Could it be that long? Actually, it seems longer that Brittany has been here. I am not sure what I think about anything anymore. A couple weeks ago, she was out of control, yelling, screaming, slamming doors when she didn't get her way. Now at least, the past week or so has been calm.

I am drained and it's on my mind constantly after the things she's said to me. If there is one thing that annoys me, it's the disrespect. I have always known Brittany to have anger issues. I also knew that when I made that fateful decision to send her to the foster home (a decision that was actually made for me) that there would be mental repercussions. I am not sure what Brittany feels for me at this point. She's told me she does not want to work things out with me and why did I bother giving birth to her, blah blah blah. God, I am so tired of defending myself and my decisions. She has no idea how hard things were for me, what I went through just to have her in my life and she seems not to care that Cindy and I have turned our lives upside down to help her. If she had not come here on vacation, those assholes would have thrown her on the street.

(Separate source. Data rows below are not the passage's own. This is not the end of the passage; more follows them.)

First-principles data

* zinc-blende GeSi [No. 216], point defect Hᵢ: r2SCAN with HSE06 band edges (remark: such peaks were too low in GaN) emission maximum assuming radiative hole capture by a center of charge 0 0.70 eV
* alpha-Al2O3 [R-3c], Bi atom occupying an Al lattice site: r2SCAN with HSE06 band edges (remark: such peaks were too low in GaN) luminescence peak if a centre of charge +1 captures an electron radiatively 4.09 eV
* 2H-MoSe2 [P63/mmc], interstitial Ru: r2SCAN+rVV10 with HSE06 band edges (remark: a lower state may be missing; such peaks were too low in GaN) emission maximum assuming radiative hole capture by a center of charge -1 0.73 eV
* ScAl7N8 [Cm], La on Sc's site, an ordered alloy: r2SCAN with HSE06 band edges + a polaron self-interaction correction (remark: such peaks were too low in GaN) luminescence peak if a centre of charge +1 captures an electron radiatively 3.44 eV
* 2H-tungsten disulphide [No. 194], point defect Asᵢ: r2SCAN+rVV10 with HSE06 band edges (remark: a lower state may be missing; such peaks were too low in GaN) luminescence peak if a centre of charge +1 captures an electron radiatively 0.66 eV
* B-tantalum(V) oxide, point defect N_O, on the 8f site with 2 Ta neighbours at a mean 1.92 Å: r2SCAN with HSE06 band edges (remark: such peaks were too low in GaN; this method missed its lab check on levels) luminescence peak if a centre of charge 0 captures an electron radiatively 1.73 eV
* rhombohedral IGZO [No. 160], point defect B_O, on the 3a site with 3 Ga neighbours at a mean 1.91 Å: r2SCAN with HSE06 band edges (remark: an unsure finite-size correction; such peaks were too low in GaN) luminescence peak if a centre of charge +5 captures an electron radiatively 0.83 eV
* ferroelectric orthorhombic zirconium oxide, point defect Ge_Zr: r2SCAN with HSE06 band edges (remark: such peaks were too low in GaN) emission maximum assuming radiative hole capture by a center of charge -2 2.34 eV
* 2H-tungsten(IV) selenide [No. 194], point defect Au_W: r2SCAN+rVV10 with HSE06 band edges (remark: such peaks were too low in GaN) emission maximum assuming radiative hole capture by a center of charge -1 0.82 eV
* beta-Si3N4 [P63/m], Be on Si's site: r2SCAN with HSE06 band edges (remark: such peaks were too low in GaN) luminescence peak if a centre of charge -1 captures an electron radiatively 3.22 eV
* zinc-blende indium(III) phosphide [No. 216], point defect Feᵢ: r2SCAN+rVV10 with HSE06 band edges (remark: a lower state may be missing; such peaks were too low in GaN) luminescence peak if a centre of charge +2 captures an electron radiatively 0.70 eV
* rhombohedral LN [No. 161], point defect Ti_Li: r2SCAN with HSE06 band edges (remark: such peaks were too low in GaN; this method missed its lab check on levels) emission maximum assuming radiative hole capture by a center of charge +2 3.15 eV
* InAl7N8 [Cm], As on In's site, an ordered alloy: r2SCAN with HSE06 band edges (remark: such peaks were too low in GaN) emission maximum assuming radiative hole capture by a center of charge 0 1.76 eV
* 4H-SiC [P63mc], Hf on C's site, on the 2b site with 4 Si neighbours at a mean 1.88 Å: r2SCAN with HSE06 band edges (remark: such peaks were too low in GaN) emission maximum assuming radiative hole capture by a center of charge +1 1.70 eV
* α-beryllia, point defect Ta_Be: r2SCAN with HSE06 band edges (remark: an unsure finite-size correction; such peaks were too low in GaN) luminescence peak if a centre of charge +2 captures an electron radiatively 3.90 eV
* cubic In₄AsP₃ [No. 215], point defect Moᵢ, an ordered alloy: r2SCAN+rVV10 with HSE06 band edges (remark: a lower state may be missing; a charge may not be stable; such peaks were too low in GaN) emission maximum assuming radiative hole capture by a center of charge +1 0.60 eV
* rhombohedral aluminum trifluoride, point defect Tiᵢ: r2SCAN with HSE06 band edges (remark: a lower state may be missing; an unsure finite-size correction; such peaks were too low in GaN) luminescence peak if a centre of charge +3 captures an electron radiatively 5.33 eV
* sinoite (disilicon dinitride oxide), point defect B_O: r2SCAN with HSE06 band edges (remark: such peaks were too low in GaN) emission maximum assuming radiative hole capture by a center of charge -1 2.71 eV
* rhombohedral germanium monotelluride, point defect Fe_Ge: r2SCAN+rVV10 with HSE06 band edges (remark: such peaks were too low in GaN; this method missed its lab check on levels) emission maximum assuming radiative hole capture by a center of charge -1 0.44 eV
* polar orthorhombic hafnium dioxide [No. 29], point defect B_Hf: r2SCAN with HSE06 band edges + a polaron self-interaction correction (remark: a charge may not be stable; such peaks were too low in GaN; this method missed its lab check on levels) luminescence peak if a centre of charge 0 captures an electron radiatively 3.70 eV
* β-Ga2O3 [C2/m], interstitial Ni: r2SCAN with HSE06 band edges (remark: a lower state may be missing; such peaks were too low in GaN) emission maximum assuming radiative hole capture by a center of charge +1 0.92 eV
* anatase TiO2 [I41/amd], Mn on Ti's site: r2SCAN with HSE06 band edges (remark: such peaks were too low in GaN; this method missed its lab check on levels) emission maximum assuming radiative hole capture by a center of charge -1 1.93 eV
* h-boron nitride [No. 194], point defect Au_B: r2SCAN+rVV10 with HSE06 band edges (remark: such peaks were too low in GaN) emission maximum assuming radiative hole capture by a center of charge -1 2.65 eV
* wurtzite cadmium(II) sulfide, point defect Ruᵢ: r2SCAN+rVV10 with HSE06 band edges (remark: a lower state may be missing; such peaks were too low in GaN) emission maximum assuming radiative hole capture by a center of charge 0 1.36 eV
* HfZrO4 [Cmmm], Fe on Hf's site: r2SCAN with HSE06 band edges (remark: such peaks were too low in GaN; this method missed its lab check on levels) emission maximum assuming radiative hole capture by a center of charge -2 2.49 eV
* wurtzite GaN [P63mc], Ni on Ga's site: r2SCAN with HSE06 band edges (remark: such peaks were too low in GaN; this method missed its lab check on levels) emission maximum assuming radiative hole capture by a center of charge -1 1.72 eV
* rhombohedral YOF [R-3m], Sb on Y's site: r2SCAN with HSE06 band edges (remark: such peaks were too low in GaN) luminescence peak if a centre of charge +2 captures an electron radiatively 1.98 eV
* AlSb [F-43m], interstitial Ni: r2SCAN+rVV10 with HSE06 band edges (remark: a lower state may be missing; such peaks were too low in GaN) emission maximum assuming radiative hole capture by a center of charge -2 1.21 eV
* rutile stannic oxide, point defect Co_Sn: r2SCAN with HSE06 band edges (remark: such peaks were too low in GaN; this method missed its lab check on levels) luminescence peak if a centre of charge +1 captures an electron radiatively 1.53 eV
* cuprite (dicopper oxide), point defect Bi_Cu: r2SCAN with HSE06 band edges (remark: such peaks were too low in GaN) emission maximum assuming radiative hole capture by a center of charge 0 1.01 eV
* YAG (yttrium aluminum garnet) [No. 230], point defect Mg_Al, on the 16a site with 6 O neighbours at a mean 1.92 Å: r2SCAN with HSE06 band edges + a polaron self-interaction correction (remark: a charge may not be stable; such peaks were too low in GaN; this method missed its lab check on levels) luminescence peak if a centre of charge 0 captures an electron radiatively 3.93 eV
* zircon-type hafnium orthosilicate, point defect Cl_O: r2SCAN with HSE06 band edges (remark: such peaks were too low in GaN; this method missed its lab check on levels) emission maximum assuming radiative hole capture by a center of charge -1 3.12 eV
DFT results

| compound | space group | case | method | remark | result |
|---|---|---|---|---|---|
| WRuO4 (tungsten ruthenium oxide) | Cmmm, #65 | (100) slab, 10.2 Å thick | DFT-r2SCAN | - | mean density of states in a window of roughly ±0.2 eV centred on EF 0.586 states/eV per atom |
| Sr2PdZn | R3m | (11-20) surface, 4.4 Å film | DFT-HSE06 | - | mean density of states in a window of roughly ±0.2 eV centred on EF 0.346 states/eV per atom |
| 4Ha-TaSe2 | - | 2D sheet, layer count 4 | DFT (LDA) | - | mean density of states in a window of roughly ±0.2 eV centred on EF 0.828 states/eV per atom |
| Mo3CrC4 (molybdenum chromium carbide) | Imm2, #44 | (100) slab, 7.1 Å thick | BLYP | - | mean density of states in a window of roughly ±0.2 eV centred on EF 0.526 states/eV per atom |
| Ca2Mg4Zn intermetallic | R-3m, #166 | (0001) slab, 14.8 Å thick | HSEsol | - | mean density of states in a window of roughly ±0.2 eV centred on EF 0.575 states/eV per atom |
| V3C (vanadium carbide) | Cmcm, #63 | (110) slab, 8.4 Å thick | optPBE-vdW | - | mean density of states in a window of roughly ±0.2 eV centred on EF 0.795 states/eV per atom |
| Ru2AuAl3 intermetallic | - | (110) slab, about 11 Å thick, orientation given in the ordered crystal's axes, with indium in place of the outermost aluminum | DFT-r2SCAN | - | mean density of states in a window of roughly ±0.2 eV centred on EF 0.535 states/eV per atom |
| Zr3SiN | Cmcm, #63 | - | MGGAC | - | mean density of states in a window of roughly ±0.2 eV centred on EF 0.433 states/eV per atom |
| Y6CSe5 | C2/m, #12 | (010) slab, 5.9 Å thick | DFT-HSE06 | - | mean density of states in a window of roughly ±0.2 eV centred on EF 0.475 states/eV per atom |
| VGe2 | I4/mmm | (100) surface, 9.7 Å film | DFT-HSE06 | - | mean density of states in a window of roughly ±0.2 eV centred on EF 0.459 states/eV per atom |
| Pd2AsTe | - | (11-20) film, about 8 Å thick, with S for the outermost Te | optB88-vdW | doubtful | mean density of states in a window of roughly ±0.2 eV centred on EF 0.462 states/eV per atom |
| Mg2PdSn2 intermetallic | I4_1/amd, #141 | (101) slab, 9.1 Å thick | DFT-HSE06 | - | mean density of states in a window of roughly ±0.2 eV centred on EF 0.167 states/eV per atom |
| Sc5ZrAu4 intermetallic | P4/mmm, #123 | - | DFT-r2SCAN | - | mean density of states in a window of roughly ±0.2 eV centred on EF 0.791 states/eV per atom |
| LaAgCu intermetallic | C2/m, #12 | - | DFT-PBEsol | - | mean density of states in a window of roughly ±0.2 eV centred on EF 0.699 states/eV per atom; Voigt–Reuss–Hill shear modulus 16.89 GPa; isotropic Young's modulus in the Voigt–Reuss–Hill (VRH) scheme 47.10 GPa; Poisson's ratio (Hill) 0.394; longitudinal sound speed in the polycrystalline material 3.442 km/s; polycrystalline transverse sound velocity 1.439 km/s |
| PtNiAgAl3 intermetallic | P3m1, #156 | - | EV93 | doubtful | mean density of states in a window of roughly ±0.2 eV centred on EF 0.375 states/eV per atom |
| Hf5NbRh4 intermetallic | P4/mmm, #123 | (110) slab, 7.0 Å thick | DFT-PBEsol | doubtful | mean density of states in a window of roughly ±0.2 eV centred on EF 0.915 states/eV per atom |
| Ag4Al7 intermetallic | C2/m, #12 | (001) slab, 19.7 Å thick | BEEF-vdW | - | mean density of states in a window of roughly ±0.2 eV centred on EF 0.331 states/eV per atom |
| Pu2Ni2Sn intermetallic | P4/mbm, #127 | - | optPBE-vdW | not the ground state | mean density of states in a window of roughly ±0.2 eV centred on EF 2.994 states/eV per atom; spin polarization ratio near the Fermi energy 82.92 %; largest single-site spin moment (m_max) 5.034 μB |
| Ti4C2PSe | P-6m2, #187 | - | DFT-PBEsol | - | mean density of states in a window of roughly ±0.2 eV centred on EF 0.399 states/eV per atom; Voigt–Reuss–Hill shear modulus 133.4 GPa; isotropic Young's modulus in the Voigt–Reuss–Hill (VRH) scheme 324.1 GPa; single-crystal elastic constant C11 327.2 GPa; single-crystal elastic constant C12 101.5 GPa; single-crystal elastic constant C13 122.4 GPa |
| PdCuZnAl intermetallic | F-43m, #216 | (110) slab, 6.3 Å thick | DFT-PBEsol | doubtful: the k-mesh, or the interpolation on it, may be too coarse | mean density of states in a window of roughly ±0.2 eV centred on EF 0.356 states/eV per atom |
| BaSrZnAl intermetallic | R3m, #160 | - | r²SCAN+SOC | - | mean density of states in a window of roughly ±0.2 eV centred on EF 1.033 states/eV per atom; mean magnitude of the group velocity on the Fermi surface 2.501 10⁵ m/s |
| V4MoIr5 intermetallic | P4/mmm, #123 | (110) slab, 5.8 Å thick | DFT-r2SCAN | - | mean density of states in a window of roughly ±0.2 eV centred on EF 1.101 states/eV per atom |
| VAu | P21/m | (100) surface, 5.5 Å film | DFT-PBEsol | - | mean density of states in a window of roughly ±0.2 eV centred on EF 0.878 states/eV per atom |
| Hf2CrB6 (hafnium chromium boride) | P6/mmm, #191 | (10-10) slab, 13.8 Å thick | DFT-HSE06 | - | mean density of states in a window of roughly ±0.2 eV centred on EF 0.196 states/eV per atom; spin polarization ratio near the Fermi energy -7.26 %; largest single-site spin moment (m_max) 2.691 μB |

So I am trying, still, to get some things together for her so that when she graduates, she has somewhere to go, some kind of direction, since she does not care about that. If Brittany were a regular 18 year old, I wouldn't be trying so hard. I would just let her go. But I know Brittany is not capable of being out there in the world alone. She is more like 14 or 15. She does not take responsibility for anything she does. Brittany had refused to do the things I am trying to line up...but now it seems she might be warming to the idea. She does not want to leave her friends. What she cannot seem to grasp is the notion that her friends are all younger than her. They will still be in school and I refuse to allow her to sit here and do nothing. I want her to be able to move to Burlington...which is the city where I work, about 45 minutes away. There are more opportunities for her there. So I decided I would start by offering to take her and her friend for a day trip next saturday, to show off the town with her friend, see what is all there for her. Brittany does not think anything is wrong with her really, so it is difficult for her to understand that she needs some guidance. Brittany is so addicted to this friend, "courtney", that it almost appears like worship. Brittany liked oldies and country music, now suddenly she likes marilyn manson? Brittany has changed her personality to be like courtney's. I know we've all done it, just so someone will like us. I know, I have to pick my battles. The most important one is helping her to help herself.

So I am going with her to her counseling appt next monday where we will begin to delve into Brittany's anger issues with me that she doesn't want to discuss. Well I will discuss them for sure. I took the day off because I know I will be like a limp noodle when I am done. But it is worth it.

ChickaBoomChickaboom....doncha just love it!